• [Your task]: Only the opening lines of the listing, through the one with "Pnma LaLuO3(100) on", are to be retyped, each exactly as it stands.

• [Records provided]:
/---
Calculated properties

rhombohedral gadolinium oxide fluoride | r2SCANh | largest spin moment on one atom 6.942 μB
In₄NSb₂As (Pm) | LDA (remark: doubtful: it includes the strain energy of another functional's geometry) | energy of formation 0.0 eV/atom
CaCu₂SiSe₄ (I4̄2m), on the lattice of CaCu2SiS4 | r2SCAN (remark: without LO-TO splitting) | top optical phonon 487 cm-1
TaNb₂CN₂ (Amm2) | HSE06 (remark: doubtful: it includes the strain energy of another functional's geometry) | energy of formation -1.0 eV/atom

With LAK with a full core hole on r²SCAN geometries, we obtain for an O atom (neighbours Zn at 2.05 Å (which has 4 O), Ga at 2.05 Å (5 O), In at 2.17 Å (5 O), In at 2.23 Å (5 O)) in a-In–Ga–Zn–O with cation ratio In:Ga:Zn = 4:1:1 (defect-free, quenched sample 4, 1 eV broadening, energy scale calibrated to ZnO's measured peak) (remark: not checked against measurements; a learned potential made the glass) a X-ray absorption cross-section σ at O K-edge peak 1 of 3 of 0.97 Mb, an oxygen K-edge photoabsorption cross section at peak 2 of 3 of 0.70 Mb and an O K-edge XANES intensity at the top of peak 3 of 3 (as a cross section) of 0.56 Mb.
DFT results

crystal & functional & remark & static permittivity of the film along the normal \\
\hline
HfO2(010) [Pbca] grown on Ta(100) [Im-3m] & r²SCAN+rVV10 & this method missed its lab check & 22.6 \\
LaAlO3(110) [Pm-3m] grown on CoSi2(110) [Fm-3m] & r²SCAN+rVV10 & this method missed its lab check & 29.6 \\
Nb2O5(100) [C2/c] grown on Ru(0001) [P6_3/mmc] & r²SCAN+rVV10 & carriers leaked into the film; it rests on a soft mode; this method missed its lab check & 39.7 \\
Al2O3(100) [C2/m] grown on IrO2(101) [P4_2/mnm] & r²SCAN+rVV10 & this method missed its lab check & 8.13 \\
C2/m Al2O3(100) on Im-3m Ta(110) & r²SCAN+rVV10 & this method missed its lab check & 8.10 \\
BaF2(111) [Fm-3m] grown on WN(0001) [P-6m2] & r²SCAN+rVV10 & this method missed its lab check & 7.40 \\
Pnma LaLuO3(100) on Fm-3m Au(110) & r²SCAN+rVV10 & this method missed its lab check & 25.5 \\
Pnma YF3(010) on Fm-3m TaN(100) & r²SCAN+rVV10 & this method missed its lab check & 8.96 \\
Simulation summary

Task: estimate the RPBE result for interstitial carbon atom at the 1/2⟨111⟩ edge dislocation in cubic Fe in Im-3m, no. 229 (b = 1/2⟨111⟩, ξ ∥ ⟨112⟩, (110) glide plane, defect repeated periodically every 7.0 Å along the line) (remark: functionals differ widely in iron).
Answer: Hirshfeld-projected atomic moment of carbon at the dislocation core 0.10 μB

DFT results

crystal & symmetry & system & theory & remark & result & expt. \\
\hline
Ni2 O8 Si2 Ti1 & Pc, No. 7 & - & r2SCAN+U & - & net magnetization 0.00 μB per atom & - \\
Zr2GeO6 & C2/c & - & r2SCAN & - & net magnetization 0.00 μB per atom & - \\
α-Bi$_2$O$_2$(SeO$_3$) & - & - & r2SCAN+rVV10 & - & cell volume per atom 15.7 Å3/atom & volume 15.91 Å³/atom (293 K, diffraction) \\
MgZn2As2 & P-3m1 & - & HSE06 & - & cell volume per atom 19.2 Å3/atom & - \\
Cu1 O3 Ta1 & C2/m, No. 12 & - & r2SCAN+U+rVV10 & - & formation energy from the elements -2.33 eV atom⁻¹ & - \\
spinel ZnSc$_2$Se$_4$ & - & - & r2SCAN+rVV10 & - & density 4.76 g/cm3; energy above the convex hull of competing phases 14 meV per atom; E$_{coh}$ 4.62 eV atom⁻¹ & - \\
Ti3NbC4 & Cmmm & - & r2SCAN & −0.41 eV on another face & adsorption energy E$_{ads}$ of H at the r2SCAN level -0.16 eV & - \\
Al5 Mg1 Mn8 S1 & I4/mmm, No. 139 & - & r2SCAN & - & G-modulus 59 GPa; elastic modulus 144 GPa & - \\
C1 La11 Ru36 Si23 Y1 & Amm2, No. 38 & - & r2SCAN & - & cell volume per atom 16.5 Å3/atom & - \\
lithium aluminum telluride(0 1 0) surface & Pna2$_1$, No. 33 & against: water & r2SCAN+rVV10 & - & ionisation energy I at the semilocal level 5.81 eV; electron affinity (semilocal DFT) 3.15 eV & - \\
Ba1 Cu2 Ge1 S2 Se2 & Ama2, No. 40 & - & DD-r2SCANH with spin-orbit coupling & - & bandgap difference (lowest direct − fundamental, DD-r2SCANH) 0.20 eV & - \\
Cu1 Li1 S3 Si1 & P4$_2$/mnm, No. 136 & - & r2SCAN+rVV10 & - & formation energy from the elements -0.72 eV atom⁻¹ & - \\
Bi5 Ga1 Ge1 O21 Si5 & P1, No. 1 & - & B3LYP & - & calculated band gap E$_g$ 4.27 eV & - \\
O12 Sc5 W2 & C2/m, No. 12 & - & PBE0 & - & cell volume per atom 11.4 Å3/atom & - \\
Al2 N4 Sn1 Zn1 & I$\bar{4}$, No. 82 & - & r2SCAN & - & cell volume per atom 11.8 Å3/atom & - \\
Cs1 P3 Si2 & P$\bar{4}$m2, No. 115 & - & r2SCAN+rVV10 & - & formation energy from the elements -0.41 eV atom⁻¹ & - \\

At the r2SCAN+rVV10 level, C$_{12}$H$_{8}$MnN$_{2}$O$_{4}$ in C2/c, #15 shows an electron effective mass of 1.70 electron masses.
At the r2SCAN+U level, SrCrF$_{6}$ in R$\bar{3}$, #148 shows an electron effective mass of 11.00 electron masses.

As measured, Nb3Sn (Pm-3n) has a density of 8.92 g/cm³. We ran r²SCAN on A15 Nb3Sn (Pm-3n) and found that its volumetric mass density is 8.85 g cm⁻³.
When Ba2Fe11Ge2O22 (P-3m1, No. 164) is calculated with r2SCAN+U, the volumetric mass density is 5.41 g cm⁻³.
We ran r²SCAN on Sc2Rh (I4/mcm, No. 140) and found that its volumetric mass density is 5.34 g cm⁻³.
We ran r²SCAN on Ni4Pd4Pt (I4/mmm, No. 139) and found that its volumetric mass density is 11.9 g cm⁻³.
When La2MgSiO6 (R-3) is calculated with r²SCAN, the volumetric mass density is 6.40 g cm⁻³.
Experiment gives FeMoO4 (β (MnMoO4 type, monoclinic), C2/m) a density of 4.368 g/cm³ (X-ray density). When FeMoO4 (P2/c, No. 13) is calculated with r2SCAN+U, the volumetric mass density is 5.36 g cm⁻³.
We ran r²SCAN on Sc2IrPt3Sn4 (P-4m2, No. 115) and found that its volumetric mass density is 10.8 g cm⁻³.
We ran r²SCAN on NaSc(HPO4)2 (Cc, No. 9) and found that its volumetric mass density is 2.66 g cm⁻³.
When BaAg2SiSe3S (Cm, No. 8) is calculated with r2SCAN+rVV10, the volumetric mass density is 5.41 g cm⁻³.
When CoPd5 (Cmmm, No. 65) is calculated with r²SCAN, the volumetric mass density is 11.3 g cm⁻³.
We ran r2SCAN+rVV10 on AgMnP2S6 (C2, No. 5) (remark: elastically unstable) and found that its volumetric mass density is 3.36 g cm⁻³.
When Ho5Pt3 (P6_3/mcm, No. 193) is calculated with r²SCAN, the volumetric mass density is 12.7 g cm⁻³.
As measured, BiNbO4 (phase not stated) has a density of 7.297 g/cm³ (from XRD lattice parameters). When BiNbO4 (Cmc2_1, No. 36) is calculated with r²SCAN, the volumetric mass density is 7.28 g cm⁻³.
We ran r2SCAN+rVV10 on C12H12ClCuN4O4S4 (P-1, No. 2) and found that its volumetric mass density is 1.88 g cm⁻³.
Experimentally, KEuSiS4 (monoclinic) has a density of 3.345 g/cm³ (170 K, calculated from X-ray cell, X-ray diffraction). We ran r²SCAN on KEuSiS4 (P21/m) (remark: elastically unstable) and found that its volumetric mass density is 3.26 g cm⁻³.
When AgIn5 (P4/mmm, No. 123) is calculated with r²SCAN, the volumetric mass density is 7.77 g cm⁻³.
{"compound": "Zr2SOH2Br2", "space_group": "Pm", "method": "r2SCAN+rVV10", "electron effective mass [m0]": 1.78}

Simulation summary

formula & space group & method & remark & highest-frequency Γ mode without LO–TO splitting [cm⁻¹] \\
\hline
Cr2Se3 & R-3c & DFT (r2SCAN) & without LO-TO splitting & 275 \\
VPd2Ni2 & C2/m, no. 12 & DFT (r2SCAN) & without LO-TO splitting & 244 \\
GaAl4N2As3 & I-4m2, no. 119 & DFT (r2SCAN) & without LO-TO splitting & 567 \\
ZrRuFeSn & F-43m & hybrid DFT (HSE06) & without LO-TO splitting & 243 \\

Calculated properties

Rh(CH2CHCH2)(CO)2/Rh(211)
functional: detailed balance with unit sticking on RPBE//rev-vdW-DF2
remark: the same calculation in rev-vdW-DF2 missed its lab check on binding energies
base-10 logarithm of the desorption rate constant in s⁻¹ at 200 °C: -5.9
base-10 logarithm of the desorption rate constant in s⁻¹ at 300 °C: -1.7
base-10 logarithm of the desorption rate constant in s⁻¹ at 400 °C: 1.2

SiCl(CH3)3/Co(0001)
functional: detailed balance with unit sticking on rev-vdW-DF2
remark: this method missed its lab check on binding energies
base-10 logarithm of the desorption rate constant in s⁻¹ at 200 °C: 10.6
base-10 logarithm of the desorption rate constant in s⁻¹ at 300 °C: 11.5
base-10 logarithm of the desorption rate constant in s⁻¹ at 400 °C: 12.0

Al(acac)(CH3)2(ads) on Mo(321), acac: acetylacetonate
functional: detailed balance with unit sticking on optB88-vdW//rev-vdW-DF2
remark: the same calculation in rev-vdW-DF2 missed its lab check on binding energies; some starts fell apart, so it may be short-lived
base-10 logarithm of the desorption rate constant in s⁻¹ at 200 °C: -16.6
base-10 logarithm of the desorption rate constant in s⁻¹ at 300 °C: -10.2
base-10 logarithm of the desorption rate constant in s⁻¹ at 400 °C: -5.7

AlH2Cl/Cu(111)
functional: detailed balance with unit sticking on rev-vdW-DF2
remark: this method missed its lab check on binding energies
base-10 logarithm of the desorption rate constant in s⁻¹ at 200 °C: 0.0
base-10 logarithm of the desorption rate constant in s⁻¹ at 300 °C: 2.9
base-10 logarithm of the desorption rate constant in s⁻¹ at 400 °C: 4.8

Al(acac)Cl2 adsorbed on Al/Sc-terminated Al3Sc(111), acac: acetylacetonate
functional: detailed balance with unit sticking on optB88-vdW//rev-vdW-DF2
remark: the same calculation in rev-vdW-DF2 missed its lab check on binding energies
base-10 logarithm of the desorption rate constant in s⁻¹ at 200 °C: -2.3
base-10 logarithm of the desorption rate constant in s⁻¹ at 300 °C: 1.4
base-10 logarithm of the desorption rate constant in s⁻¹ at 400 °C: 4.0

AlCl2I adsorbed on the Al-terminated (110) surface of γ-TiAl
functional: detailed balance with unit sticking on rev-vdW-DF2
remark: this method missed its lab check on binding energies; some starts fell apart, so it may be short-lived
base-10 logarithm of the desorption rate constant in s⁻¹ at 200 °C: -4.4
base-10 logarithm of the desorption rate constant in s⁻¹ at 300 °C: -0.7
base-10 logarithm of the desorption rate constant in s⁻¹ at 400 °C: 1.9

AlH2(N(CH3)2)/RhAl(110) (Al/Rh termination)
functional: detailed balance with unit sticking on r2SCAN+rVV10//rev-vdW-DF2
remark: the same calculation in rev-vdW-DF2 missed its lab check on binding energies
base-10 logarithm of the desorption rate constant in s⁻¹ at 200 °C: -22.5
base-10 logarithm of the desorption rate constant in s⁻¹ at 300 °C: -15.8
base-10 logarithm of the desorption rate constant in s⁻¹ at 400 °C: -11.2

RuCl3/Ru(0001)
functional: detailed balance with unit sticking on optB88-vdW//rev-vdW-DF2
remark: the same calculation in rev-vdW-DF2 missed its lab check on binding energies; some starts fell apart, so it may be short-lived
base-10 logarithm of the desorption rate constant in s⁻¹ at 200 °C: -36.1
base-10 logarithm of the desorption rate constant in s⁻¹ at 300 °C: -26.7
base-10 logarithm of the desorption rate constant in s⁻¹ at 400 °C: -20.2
\---
• [Response to this task]:
Calculated properties

rhombohedral gadolinium oxide fluoride | r2SCANh | largest spin moment on one atom 6.942 μB
In₄NSb₂As (Pm) | LDA (remark: doubtful: it includes the strain energy of another functional's geometry) | energy of formation 0.0 eV/atom
CaCu₂SiSe₄ (I4̄2m), on the lattice of CaCu2SiS4 | r2SCAN (remark: without LO-TO splitting) | top optical phonon 487 cm-1
TaNb₂CN₂ (Amm2) | HSE06 (remark: doubtful: it includes the strain energy of another functional's geometry) | energy of formation -1.0 eV/atom

With LAK with a full core hole on r²SCAN geometries, we obtain for an O atom (neighbours Zn at 2.05 Å (which has 4 O), Ga at 2.05 Å (5 O), In at 2.17 Å (5 O), In at 2.23 Å (5 O)) in a-In–Ga–Zn–O with cation ratio In:Ga:Zn = 4:1:1 (defect-free, quenched sample 4, 1 eV broadening, energy scale calibrated to ZnO's measured peak) (remark: not checked against measurements; a learned potential made the glass) a X-ray absorption cross-section σ at O K-edge peak 1 of 3 of 0.97 Mb, an oxygen K-edge photoabsorption cross section at peak 2 of 3 of 0.70 Mb and an O K-edge XANES intensity at the top of peak 3 of 3 (as a cross section) of 0.56 Mb.
DFT results

crystal & functional & remark & static permittivity of the film along the normal \\
\hline
HfO2(010) [Pbca] grown on Ta(100) [Im-3m] & r²SCAN+rVV10 & this method missed its lab check & 22.6 \\
LaAlO3(110) [Pm-3m] grown on CoSi2(110) [Fm-3m] & r²SCAN+rVV10 & this method missed its lab check & 29.6 \\
Nb2O5(100) [C2/c] grown on Ru(0001) [P6_3/mmc] & r²SCAN+rVV10 & carriers leaked into the film; it rests on a soft mode; this method missed its lab check & 39.7 \\
Al2O3(100) [C2/m] grown on IrO2(101) [P4_2/mnm] & r²SCAN+rVV10 & this method missed its lab check & 8.13 \\
C2/m Al2O3(100) on Im-3m Ta(110) & r²SCAN+rVV10 & this method missed its lab check & 8.10 \\
BaF2(111) [Fm-3m] grown on WN(0001) [P-6m2] & r²SCAN+rVV10 & this method missed its lab check & 7.40 \\
Pnma LaLuO3(100) on Fm-3m Au(110) & r²SCAN+rVV10 & this method missed its lab check & 25.5 \\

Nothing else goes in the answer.